* What is being asked: The data below holds a line containing "Fermi-surface average of v_F: 3.388 10⁵ m/s" and a line containing "LDA (VWN) results"; please quote exactly those two lines and every line between them, and nothing else.

* Collected data entries:
+---+

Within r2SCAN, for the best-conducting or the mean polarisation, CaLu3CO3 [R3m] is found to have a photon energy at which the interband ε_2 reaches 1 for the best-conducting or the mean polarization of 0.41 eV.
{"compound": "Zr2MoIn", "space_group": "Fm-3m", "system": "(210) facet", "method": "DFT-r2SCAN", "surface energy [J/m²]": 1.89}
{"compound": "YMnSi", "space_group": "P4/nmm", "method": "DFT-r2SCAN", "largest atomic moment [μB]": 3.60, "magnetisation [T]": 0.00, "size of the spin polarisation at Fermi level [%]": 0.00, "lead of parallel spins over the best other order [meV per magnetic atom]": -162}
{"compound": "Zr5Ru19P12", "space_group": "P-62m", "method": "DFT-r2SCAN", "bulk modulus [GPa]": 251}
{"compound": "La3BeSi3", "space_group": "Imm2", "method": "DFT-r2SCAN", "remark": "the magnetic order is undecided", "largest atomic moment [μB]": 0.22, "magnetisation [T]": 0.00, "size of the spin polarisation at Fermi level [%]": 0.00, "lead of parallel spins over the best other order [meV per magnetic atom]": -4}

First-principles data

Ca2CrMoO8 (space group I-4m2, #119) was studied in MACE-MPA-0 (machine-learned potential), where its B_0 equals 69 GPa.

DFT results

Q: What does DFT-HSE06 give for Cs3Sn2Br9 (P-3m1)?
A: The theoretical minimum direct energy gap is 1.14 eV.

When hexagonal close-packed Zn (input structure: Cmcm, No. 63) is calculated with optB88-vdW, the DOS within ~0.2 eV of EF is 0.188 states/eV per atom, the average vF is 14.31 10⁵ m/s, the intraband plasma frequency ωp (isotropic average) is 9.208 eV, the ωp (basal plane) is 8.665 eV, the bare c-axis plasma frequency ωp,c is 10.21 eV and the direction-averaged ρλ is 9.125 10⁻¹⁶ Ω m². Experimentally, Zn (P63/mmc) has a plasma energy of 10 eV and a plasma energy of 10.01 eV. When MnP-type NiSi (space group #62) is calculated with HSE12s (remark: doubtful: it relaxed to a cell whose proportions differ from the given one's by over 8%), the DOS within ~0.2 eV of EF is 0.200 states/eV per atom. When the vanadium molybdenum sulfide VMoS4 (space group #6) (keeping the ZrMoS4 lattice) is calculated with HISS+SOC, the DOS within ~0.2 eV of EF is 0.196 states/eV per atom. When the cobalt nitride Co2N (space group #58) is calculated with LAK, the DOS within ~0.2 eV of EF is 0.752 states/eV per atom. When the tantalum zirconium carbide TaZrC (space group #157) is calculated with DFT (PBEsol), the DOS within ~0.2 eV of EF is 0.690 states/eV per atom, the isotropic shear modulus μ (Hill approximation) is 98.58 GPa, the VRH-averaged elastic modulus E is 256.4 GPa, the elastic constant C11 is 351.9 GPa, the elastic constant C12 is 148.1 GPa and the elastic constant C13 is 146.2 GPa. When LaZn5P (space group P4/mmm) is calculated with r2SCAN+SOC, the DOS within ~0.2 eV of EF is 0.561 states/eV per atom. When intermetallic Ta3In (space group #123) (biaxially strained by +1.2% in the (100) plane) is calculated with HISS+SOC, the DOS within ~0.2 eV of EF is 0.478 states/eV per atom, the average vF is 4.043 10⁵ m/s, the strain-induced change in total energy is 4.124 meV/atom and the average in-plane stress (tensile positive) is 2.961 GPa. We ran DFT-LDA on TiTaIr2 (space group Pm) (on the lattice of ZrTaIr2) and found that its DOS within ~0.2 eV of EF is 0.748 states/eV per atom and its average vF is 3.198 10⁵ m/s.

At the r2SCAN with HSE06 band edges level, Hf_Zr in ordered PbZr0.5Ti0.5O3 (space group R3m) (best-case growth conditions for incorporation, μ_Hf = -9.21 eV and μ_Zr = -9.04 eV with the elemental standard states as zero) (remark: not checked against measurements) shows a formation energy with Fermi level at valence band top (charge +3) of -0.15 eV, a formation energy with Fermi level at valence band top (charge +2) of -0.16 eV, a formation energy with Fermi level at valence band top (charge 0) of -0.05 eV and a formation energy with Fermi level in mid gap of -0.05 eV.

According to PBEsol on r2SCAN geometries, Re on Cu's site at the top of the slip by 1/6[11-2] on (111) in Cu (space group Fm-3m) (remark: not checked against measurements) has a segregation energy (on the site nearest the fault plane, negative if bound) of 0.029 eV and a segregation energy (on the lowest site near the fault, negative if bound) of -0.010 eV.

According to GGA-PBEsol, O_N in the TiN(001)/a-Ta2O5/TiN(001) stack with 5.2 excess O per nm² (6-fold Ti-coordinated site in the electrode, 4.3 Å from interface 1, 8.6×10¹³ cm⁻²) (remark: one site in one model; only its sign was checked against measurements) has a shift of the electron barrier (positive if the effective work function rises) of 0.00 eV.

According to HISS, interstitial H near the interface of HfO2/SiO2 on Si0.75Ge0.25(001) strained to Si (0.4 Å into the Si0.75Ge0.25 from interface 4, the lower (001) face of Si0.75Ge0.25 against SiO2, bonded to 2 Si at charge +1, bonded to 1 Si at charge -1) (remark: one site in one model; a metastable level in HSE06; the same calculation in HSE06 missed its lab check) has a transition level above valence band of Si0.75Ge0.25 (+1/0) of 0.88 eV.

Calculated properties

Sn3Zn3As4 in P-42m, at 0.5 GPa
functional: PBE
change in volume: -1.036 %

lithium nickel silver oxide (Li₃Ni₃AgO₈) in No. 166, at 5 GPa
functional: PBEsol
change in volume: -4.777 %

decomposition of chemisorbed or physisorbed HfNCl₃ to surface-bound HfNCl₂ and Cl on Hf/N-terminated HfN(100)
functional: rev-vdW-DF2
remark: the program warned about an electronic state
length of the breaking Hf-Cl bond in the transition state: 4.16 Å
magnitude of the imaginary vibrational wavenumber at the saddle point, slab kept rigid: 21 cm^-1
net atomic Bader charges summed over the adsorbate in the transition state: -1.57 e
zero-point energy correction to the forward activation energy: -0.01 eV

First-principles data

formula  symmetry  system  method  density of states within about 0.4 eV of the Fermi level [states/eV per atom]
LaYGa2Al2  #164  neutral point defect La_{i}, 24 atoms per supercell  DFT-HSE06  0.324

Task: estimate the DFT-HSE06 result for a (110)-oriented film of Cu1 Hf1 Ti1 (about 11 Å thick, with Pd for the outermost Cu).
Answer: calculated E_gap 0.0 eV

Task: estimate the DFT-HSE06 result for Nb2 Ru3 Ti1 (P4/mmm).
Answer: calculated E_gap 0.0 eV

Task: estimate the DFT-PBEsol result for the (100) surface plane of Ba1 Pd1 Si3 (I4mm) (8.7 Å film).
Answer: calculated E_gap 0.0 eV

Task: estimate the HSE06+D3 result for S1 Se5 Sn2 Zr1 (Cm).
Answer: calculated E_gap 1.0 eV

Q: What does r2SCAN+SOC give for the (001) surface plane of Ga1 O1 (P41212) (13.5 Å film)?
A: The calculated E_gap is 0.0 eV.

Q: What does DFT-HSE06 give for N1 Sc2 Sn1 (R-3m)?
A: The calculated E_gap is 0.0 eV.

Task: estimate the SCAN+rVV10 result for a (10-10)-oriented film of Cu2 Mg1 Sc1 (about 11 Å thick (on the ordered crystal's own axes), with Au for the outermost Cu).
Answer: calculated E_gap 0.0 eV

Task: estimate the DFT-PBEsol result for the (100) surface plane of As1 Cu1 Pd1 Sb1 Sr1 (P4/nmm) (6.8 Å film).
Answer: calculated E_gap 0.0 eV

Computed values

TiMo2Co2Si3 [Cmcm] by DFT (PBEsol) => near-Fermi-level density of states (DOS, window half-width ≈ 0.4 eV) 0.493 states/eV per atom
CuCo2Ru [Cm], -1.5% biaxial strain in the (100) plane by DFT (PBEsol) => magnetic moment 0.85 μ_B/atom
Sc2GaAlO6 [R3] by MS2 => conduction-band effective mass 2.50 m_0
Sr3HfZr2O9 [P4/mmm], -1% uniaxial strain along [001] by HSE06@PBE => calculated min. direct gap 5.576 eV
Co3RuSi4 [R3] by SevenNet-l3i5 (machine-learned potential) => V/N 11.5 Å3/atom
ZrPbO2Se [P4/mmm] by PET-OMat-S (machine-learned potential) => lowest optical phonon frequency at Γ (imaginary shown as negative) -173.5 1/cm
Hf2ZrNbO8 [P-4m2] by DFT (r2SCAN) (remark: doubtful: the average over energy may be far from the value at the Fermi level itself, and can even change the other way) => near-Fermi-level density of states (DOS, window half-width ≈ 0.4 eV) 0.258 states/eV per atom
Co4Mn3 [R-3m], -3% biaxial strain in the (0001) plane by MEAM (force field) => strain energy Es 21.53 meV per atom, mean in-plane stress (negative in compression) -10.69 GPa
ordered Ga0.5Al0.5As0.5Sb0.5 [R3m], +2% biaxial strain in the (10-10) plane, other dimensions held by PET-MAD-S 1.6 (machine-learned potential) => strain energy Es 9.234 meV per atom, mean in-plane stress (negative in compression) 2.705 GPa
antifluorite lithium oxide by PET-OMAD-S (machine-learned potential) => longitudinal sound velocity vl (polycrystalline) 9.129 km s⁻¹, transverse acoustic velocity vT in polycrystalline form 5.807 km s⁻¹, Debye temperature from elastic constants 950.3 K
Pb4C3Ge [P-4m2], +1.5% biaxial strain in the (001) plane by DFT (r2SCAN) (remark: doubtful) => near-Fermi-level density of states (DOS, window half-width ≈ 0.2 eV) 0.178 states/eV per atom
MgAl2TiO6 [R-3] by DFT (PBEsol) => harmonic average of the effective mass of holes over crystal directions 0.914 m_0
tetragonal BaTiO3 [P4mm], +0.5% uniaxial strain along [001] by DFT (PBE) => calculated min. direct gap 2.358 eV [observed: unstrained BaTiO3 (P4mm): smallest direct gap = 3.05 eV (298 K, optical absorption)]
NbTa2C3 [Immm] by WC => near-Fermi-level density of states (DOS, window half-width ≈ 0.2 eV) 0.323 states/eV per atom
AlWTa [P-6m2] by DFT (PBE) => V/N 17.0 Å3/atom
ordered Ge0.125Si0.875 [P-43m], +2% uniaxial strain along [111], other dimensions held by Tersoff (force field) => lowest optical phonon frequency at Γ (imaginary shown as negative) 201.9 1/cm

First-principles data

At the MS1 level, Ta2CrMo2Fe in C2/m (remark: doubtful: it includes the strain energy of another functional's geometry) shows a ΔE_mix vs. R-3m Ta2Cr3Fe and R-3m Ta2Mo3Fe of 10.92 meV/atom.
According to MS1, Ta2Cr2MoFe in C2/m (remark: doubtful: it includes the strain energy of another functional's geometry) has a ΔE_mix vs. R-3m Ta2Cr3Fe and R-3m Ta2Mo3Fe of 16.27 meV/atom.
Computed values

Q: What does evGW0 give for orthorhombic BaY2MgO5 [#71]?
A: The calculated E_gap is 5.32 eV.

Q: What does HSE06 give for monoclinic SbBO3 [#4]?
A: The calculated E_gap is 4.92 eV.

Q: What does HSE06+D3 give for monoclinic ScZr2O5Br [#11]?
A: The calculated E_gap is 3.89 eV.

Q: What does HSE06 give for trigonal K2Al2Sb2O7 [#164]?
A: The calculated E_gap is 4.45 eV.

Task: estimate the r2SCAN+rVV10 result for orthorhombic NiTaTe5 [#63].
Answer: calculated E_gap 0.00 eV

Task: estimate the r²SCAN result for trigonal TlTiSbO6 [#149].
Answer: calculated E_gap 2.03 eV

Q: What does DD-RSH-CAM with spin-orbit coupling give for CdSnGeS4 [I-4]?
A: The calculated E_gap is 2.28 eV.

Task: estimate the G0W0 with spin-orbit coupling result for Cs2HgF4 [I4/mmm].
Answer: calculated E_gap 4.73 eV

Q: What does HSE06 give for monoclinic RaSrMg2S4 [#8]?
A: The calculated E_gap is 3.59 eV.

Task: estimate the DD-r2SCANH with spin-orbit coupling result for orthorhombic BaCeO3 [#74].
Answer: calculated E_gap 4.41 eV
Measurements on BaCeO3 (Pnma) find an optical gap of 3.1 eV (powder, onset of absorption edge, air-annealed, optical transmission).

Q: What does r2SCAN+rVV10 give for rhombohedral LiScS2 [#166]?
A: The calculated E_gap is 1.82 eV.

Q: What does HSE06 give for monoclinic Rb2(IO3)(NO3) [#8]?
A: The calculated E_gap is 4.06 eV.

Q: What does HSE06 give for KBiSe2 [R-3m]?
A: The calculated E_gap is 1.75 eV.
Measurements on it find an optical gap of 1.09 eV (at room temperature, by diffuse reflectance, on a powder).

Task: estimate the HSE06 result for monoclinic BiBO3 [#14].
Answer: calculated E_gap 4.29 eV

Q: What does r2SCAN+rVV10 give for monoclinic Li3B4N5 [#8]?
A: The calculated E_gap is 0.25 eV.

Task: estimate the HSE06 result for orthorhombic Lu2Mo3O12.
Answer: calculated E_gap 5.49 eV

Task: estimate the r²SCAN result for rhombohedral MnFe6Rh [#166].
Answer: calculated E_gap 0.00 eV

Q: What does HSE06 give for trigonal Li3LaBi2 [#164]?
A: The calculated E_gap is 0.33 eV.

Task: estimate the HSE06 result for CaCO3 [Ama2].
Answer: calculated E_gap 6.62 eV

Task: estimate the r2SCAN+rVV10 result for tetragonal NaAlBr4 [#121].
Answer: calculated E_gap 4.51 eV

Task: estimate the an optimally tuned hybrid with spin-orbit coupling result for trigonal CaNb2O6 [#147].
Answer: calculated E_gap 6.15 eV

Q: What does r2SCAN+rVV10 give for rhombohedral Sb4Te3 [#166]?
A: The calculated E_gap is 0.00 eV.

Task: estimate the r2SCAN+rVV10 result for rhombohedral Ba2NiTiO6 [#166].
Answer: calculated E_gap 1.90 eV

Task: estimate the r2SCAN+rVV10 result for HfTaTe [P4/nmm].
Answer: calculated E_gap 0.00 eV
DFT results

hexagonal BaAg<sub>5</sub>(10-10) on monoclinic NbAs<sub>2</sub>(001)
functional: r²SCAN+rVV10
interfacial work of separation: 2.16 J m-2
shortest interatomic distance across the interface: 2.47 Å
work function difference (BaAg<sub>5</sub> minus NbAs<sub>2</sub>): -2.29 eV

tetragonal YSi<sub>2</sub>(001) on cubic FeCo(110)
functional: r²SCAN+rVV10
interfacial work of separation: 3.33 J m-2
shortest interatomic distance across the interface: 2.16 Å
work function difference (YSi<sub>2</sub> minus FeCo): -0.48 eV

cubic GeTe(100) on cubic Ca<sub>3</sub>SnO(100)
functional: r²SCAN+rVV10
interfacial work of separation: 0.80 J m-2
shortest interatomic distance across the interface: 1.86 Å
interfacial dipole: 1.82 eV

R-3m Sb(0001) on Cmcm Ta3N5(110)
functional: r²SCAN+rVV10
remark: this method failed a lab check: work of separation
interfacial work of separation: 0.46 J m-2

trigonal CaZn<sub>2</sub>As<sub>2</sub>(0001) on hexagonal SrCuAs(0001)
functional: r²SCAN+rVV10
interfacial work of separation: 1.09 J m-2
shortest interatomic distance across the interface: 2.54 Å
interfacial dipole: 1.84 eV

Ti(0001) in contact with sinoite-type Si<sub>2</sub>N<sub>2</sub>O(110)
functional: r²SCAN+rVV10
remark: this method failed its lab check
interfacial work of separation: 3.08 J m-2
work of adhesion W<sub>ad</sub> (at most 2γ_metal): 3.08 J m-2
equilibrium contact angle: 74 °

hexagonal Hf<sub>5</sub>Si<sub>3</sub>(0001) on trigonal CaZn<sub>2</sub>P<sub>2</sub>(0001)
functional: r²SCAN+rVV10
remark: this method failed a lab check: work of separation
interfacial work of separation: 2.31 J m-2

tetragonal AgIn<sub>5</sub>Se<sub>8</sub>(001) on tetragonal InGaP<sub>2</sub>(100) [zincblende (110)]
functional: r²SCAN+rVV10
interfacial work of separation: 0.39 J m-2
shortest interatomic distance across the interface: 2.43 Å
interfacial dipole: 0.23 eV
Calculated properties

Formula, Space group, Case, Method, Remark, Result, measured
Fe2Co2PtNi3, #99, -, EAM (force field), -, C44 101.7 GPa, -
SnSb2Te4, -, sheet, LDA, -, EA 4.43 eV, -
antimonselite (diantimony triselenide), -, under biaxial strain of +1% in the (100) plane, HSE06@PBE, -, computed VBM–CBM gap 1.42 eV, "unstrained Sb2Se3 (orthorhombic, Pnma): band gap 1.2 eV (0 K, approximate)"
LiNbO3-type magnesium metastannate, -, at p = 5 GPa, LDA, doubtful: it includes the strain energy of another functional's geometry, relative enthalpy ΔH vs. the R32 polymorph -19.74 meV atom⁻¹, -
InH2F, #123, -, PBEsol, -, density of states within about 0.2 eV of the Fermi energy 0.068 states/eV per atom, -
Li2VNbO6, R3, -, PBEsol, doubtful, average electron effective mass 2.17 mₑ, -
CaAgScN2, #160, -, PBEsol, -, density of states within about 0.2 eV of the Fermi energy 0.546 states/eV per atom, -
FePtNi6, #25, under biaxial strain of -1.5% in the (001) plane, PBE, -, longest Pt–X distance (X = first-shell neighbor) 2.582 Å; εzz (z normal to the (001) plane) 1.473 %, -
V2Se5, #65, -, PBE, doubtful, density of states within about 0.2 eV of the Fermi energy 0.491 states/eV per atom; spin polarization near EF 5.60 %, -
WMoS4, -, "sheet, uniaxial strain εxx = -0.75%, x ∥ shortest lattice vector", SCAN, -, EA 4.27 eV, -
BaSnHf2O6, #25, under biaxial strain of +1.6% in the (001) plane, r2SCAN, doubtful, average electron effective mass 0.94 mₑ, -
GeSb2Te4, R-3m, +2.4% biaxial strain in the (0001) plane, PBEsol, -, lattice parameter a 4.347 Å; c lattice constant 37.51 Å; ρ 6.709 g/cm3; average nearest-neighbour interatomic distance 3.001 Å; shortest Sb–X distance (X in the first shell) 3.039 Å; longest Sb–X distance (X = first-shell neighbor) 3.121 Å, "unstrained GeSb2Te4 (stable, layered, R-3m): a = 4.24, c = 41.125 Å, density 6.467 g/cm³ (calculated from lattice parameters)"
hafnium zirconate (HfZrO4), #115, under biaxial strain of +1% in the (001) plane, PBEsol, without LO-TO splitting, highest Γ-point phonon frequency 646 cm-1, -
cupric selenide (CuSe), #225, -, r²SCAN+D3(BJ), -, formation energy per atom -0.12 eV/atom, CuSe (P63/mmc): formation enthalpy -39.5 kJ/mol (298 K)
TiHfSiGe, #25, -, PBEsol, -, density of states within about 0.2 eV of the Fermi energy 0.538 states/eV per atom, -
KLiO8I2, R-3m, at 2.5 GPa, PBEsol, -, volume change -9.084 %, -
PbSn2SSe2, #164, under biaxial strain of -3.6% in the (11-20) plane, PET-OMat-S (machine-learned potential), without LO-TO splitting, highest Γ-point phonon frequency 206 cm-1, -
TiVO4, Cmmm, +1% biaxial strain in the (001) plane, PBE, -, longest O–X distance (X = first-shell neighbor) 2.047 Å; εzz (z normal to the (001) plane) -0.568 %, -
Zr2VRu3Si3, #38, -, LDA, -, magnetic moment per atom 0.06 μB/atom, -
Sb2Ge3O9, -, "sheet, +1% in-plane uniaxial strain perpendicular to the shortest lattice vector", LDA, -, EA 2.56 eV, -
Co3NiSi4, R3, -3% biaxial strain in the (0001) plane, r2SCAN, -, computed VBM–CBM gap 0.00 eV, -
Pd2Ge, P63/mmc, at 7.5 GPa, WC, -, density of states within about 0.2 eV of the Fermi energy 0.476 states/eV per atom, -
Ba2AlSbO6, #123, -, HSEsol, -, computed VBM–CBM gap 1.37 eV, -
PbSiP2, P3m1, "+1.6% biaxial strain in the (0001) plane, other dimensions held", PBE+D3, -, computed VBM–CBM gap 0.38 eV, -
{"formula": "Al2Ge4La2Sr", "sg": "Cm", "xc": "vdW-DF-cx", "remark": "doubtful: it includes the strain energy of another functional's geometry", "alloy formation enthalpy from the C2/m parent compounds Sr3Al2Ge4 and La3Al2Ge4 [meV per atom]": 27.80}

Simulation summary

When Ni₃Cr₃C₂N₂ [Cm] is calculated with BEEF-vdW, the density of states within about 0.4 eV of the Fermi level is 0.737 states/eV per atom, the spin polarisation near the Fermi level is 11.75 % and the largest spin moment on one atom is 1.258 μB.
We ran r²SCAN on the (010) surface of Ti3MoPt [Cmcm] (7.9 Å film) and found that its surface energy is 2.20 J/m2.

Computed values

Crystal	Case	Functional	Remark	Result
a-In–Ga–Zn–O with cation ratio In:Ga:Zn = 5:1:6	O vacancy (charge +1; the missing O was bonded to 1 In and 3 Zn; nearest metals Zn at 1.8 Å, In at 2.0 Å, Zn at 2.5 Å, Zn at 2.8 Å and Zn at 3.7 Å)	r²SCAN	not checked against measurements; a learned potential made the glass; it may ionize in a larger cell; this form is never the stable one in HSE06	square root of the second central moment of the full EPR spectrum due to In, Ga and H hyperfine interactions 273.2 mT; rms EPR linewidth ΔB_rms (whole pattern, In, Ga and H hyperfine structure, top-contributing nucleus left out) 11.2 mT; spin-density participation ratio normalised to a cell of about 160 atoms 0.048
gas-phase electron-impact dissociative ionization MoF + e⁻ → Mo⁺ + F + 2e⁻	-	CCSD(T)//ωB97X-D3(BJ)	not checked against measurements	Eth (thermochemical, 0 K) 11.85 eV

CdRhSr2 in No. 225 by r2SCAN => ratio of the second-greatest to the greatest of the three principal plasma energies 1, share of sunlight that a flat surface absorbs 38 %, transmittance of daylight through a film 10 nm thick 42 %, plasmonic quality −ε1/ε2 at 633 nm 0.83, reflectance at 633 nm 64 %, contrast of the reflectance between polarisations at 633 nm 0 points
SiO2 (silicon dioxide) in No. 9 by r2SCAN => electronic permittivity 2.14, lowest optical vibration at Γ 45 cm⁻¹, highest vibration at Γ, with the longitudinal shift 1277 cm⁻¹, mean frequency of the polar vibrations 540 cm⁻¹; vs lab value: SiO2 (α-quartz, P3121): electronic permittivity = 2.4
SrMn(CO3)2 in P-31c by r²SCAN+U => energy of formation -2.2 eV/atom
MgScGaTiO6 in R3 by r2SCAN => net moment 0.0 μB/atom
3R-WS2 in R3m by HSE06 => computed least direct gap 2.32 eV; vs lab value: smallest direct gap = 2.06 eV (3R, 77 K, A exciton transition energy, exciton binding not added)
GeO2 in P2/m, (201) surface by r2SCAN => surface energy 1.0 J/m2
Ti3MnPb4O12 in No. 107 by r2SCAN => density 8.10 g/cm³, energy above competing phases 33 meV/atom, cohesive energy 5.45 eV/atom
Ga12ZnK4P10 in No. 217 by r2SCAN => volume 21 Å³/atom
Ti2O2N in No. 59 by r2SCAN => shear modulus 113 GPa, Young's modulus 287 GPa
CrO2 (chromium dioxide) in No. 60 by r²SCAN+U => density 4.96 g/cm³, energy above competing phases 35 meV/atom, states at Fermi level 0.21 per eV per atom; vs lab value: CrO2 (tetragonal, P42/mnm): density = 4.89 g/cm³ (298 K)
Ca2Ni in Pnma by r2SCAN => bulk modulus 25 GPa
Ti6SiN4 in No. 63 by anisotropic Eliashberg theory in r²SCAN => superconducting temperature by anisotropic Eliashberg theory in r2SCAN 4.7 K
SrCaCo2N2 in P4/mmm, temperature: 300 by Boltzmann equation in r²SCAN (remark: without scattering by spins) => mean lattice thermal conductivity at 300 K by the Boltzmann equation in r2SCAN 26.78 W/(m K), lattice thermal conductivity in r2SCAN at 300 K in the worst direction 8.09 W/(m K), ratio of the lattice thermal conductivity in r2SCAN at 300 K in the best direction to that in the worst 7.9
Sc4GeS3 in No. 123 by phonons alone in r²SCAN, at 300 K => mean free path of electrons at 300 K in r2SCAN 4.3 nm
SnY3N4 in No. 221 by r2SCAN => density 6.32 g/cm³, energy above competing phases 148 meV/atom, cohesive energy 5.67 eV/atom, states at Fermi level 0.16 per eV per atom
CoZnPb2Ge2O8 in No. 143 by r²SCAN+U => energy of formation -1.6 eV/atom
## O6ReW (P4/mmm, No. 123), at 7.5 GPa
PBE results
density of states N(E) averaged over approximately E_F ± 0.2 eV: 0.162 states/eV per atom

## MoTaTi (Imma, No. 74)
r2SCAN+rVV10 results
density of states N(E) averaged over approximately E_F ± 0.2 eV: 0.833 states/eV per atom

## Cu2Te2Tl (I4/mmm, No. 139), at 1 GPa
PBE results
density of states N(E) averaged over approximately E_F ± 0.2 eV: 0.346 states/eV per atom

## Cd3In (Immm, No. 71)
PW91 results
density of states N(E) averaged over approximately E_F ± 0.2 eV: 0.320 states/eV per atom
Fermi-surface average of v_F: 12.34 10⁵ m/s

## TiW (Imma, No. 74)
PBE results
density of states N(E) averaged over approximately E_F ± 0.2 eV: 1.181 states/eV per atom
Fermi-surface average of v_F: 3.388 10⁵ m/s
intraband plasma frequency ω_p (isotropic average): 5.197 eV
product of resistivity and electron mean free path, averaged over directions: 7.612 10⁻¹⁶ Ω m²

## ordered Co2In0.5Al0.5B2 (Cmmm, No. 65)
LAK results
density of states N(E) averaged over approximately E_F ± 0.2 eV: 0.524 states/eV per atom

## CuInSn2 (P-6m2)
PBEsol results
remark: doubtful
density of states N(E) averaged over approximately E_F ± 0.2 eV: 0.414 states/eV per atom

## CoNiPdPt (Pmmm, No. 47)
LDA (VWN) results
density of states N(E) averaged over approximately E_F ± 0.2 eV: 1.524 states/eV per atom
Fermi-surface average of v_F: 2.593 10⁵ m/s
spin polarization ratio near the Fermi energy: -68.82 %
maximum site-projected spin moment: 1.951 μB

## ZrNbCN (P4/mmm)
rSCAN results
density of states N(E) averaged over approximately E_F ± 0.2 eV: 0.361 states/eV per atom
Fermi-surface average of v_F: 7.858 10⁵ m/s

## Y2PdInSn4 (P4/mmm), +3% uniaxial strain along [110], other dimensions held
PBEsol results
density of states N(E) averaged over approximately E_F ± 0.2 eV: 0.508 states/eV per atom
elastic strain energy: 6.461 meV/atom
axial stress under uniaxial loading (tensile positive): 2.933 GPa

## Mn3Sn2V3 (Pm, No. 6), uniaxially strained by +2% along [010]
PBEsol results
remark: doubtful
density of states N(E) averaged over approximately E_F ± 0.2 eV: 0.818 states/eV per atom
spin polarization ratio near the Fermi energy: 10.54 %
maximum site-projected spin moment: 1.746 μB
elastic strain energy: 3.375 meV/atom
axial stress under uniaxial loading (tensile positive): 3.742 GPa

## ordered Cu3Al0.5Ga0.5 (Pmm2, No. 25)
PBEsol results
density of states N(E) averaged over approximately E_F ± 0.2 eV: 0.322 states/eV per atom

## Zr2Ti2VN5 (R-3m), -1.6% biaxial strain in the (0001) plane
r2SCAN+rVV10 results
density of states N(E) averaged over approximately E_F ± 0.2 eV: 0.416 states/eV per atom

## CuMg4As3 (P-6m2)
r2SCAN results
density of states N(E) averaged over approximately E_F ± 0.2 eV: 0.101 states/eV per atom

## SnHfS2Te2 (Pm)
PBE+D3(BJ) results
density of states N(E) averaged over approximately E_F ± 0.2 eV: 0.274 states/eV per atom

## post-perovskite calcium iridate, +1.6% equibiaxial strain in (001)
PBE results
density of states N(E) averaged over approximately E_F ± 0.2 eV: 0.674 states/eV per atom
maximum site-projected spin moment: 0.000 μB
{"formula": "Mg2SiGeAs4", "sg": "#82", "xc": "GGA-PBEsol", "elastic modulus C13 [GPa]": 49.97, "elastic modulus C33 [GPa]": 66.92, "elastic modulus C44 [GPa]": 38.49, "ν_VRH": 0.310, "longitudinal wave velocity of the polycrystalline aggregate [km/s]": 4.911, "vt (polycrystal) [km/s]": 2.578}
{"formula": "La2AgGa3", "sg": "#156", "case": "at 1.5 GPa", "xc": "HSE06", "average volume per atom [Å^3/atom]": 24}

+---+

* Reply to the exercise:
Fermi-surface average of v_F: 3.388 10⁵ m/s
intraband plasma frequency ω_p (isotropic average): 5.197 eV
product of resistivity and electron mean free path, averaged over directions: 7.612 10⁻¹⁶ Ω m²

## ordered Co2In0.5Al0.5B2 (Cmmm, No. 65)
LAK results
density of states N(E) averaged over approximately E_F ± 0.2 eV: 0.524 states/eV per atom

## CuInSn2 (P-6m2)
PBEsol results
remark: doubtful
density of states N(E) averaged over approximately E_F ± 0.2 eV: 0.414 states/eV per atom

## CoNiPdPt (Pmmm, No. 47)
LDA (VWN) results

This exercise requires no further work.